▶ TASK STATEMENT: Explain in one to three sentences why, according to the article on Trump's tariffs, refunding importers would undercut the president's justification for his trade agenda.

▶ DOCUMENT EXTRACT:
How Trump's $150 Billion Tariff Brag Could Backfire

President Donald Trump boasts that his tariffs have raked in billions. There’s a chance his government will have to pay a lot of it back.
Several companies and states have challenged Trump’s use of an emergency law to impose some of his duties on individual countries, in a legal dispute that is likely to work its way up to the Supreme Court. As part of the case, companies have demanded the federal government pay them back for the tariff fees they’ve already paid out.
Trump’s own Justice Department has acknowledged in legal briefs filed with a U.S. Court of Appeals in recent months that if the tariffs were ruled unlawful, importers would be entitled to refunds, which Customs and Border Protection would likely process through standard administrative procedures.
That, trade and customs experts say, would be a logistical nightmare — both for the Trump administration and the companies seeking compensation. Perhaps more damaging for the president, it would also undercut one of the core arguments he’s made to justify his trade agenda: that his tariffs are bringing in unprecedented revenue that can help pay for his tax cuts and, one day, could replace the income tax, altogether.

▶ STORED DATA:

both minima's structures, and not at the other points. The points take a looser SCF tolerance than the default, which moved a test's energy by under 0.2 meV. Where the carrier leaves its orbital on the defect, the difference of the two curves is extended as a straight line. Levels have Kumagai and Oba's correction (Phys. Rev. B 89, 195205), and count from that method's own band edges. Cross-sections follow Alkauskas, Yan and Van de Walle (Phys. Rev. B 90, 075202), on each method's anharmonic curves. All take HSE06's electron–phonon coupling with the bands within 26 meV of the edge, uncorrected for the cell's charge, and a point charge's Sommerfeld factor at HSE06's harmonic mean mass. That analysis is by our own code. There is no spin–orbit coupling, dispersion term, vibrational entropy or narrowing of the gap by vibrations.", "lab_check": {"result": "This kind missed most of the marks that were set before it was compared with measurements. Only its levels passed. The figures are HSE06's, mostly for Si, Ge and GaN, and no gate oxide or silicon nitride was checked.", "levels": "Passed in HSE06 and DD-r²SCAN, and missed in the other two. 55 of 57 were found, and missed by 0.13 eV on average (10% of the gap), and by up to 0.67. DD-r²SCAN's missed by 0.13, HISS's by 0.18 and r²SCAN's by 0.28. Differences within a host missed by 0.14 eV, which is 90% of their mean size, though those over 0.2 eV had the right sign in 93% of pairs. The only three in oxides (Ga₂O₃ and ZnO) were all about 0.4 eV too shallow (34 to 71% of their depth). HSE06's gaps of GaN and AlN are 8% too narrow, and the other hybrids' 5 to 16% too wide. Oxides' gaps may be further off.", "relaxation_energies": "Missed. 20 were too large by 0.17 eV on average (53% of the measured mean), as an offset and not a factor, and the other hybrids' were larger still. In GaN about 0.07 eV of that comes from how the measured ones are defined. Changes within a host were good to 28%, and those over 0.1 eV had the right sign in 96% of pairs. Ten phonon energies were 37% too low, largely as they leave out the ions beyond the cell.", "light": "Missed. All 16 energies were too low, by 0.45 eV on average (17%; DD-r²SCAN's missed by 12% and HISS's by 11%) and by up to 1.3 in ZnO, though changes over 0.2 eV within a host all had the right sign. Ten widths in GaN were within 11% on average, but their order was unreliable.", "cross_sections": "Missed badly. 30 of 44 got a value. The 16 that release under three times their relaxation energy were off by a median factor of 10, and by up to 10⁵. The other 14 were off by a median factor of about 6,000, and by up to 10¹⁰ or more, nearly all too low, as were all 7 at attractive centres.", "barriers": "Missed. The cross-sections' own had a value for only 11, which missed by 0.02 eV on average, or as much as their size. Of the 16 classical barriers on the curves, 8 were under 0.1 eV, and the rest were 0.12 to 2.3 eV. So a high barrier or a small cross-section here doesn't show that the real capture is slow."}, "known_error": "A random sample, of 69 levels of 25 defects, was repeated in HSE06 in a cell about twice as large, at one k-point. In gaps over 2 eV the levels moved by 0.3% of the gap on average, the relaxation energies by 1.5% of their mean and the barriers by 5% of theirs. In narrower gaps those were 1.3%, 7% and 27%, the last mostly in a few cases. Cross-sections typically moved under twofold, but at worst by over 10⁵ (in Ge). Searching 26 crossings in all coordinates changed their barriers by about 20% of their mean, and lowered 5 by over 0.1 eV. In a small cell, VASP's HSE06 repeated 172 sums of the two relaxation energies to 0.3% of their mean in the wider gaps, and to 0.5% in the narrower. In one more it ended in another electronic state, and was 55% higher. Searching 61 defects again, with three times the random moves, found a lower state at 7 of their 183 stable charges (4%).", "definitions": "Q is the mass-weighted distance along the straight line from the higher charge's minimum (x = 0) to the lower's (x = 1). A charge's relaxation energy is its energy at the other's structure above its own minimum. Its phonon energy is from the cell's curvature along Q about that minimum, and its Huang–Rhys factor counts the phonons in its relaxation. A barrier on the curves is the least classical energy at which the two states meet, with the carrier at its band's edge. Tunnelling or a crossing off the line can make a real activation energy far lower, and a repulsive centre's field adds to it. Marcus's is (released − λ)²/4λ, for the mean relaxation energy λ, where the two are within twofold. A capture is inverted if it releases more than the final charge's relaxation energy. Light's energies are vertical ones, between the level and that band's edge. They're given where they lie in the gap and both charges keep the carrier on the defect, and don't show that it glows. A width is at half height, for a Gaussian. A cross-section is for direct capture by many phonons alone, into one final structure, and is the coefficient over √(3kT/m), with the density-of-states mass. It leaves out capture through excited or hydrogen-like states, other vibrations, Auger capture and light, so a real one can be far larger. The carrier is taken to be in its band, though many oxides trap holes by themselves. A host's atom between the sites, with an empty site beside it, has sometimes just swung aside by about 1 Å, with its bonds whole. A small v is a vacancy.", "notes_with_values_in_HSE06_unless_they_name_another_method": ["Some of these results are doubtful; see the notes after them."], "band_gap_eV": {"HSE06": 1.09, "DD-r²SCAN": 1.1, "HISS": 1.35, "r²SCAN": 0.77}, "level_above_valence_band_eV": {"HSE06": 0.09, "DD-r²SCAN": 0.14, "HISS": 0.43, "r²SCAN": 0.02}, "distance_between_the_minima_u½Å": {"HSE06": 5.01, "DD-r²SCAN": 5.39, "HISS": 6.8, "r²SCAN": 4.44}, "longest_move_of_an_atom_Å": {"HSE06": 0.24, "DD-r²SCAN": 0.25, "HISS": 0.4, "r²SCAN": 0.21}, "states": [{"charge": 1, "net_spin_μB": 1, "structure_in_HSE06": "A 4-fold site of Si is empty.", "relaxation_is_a_rough_one_from_an_extended_curve_in": "HSE06, DD-r²SCAN and r²SCAN", "relaxation_energy_eV": {"HSE06": 0.19, "DD-r²SCAN": 0.19, "HISS": 0.4, "r²SCAN":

▶ RESPONSE BOX: One of Trump's core arguments for his trade agenda is that his tariffs are bringing in unprecedented revenue. He says that this revenue can help pay for his tax cuts and could one day replace the income tax altogether. Refunds would undercut that argument because the government would have to pay back tariff fees it has already collected.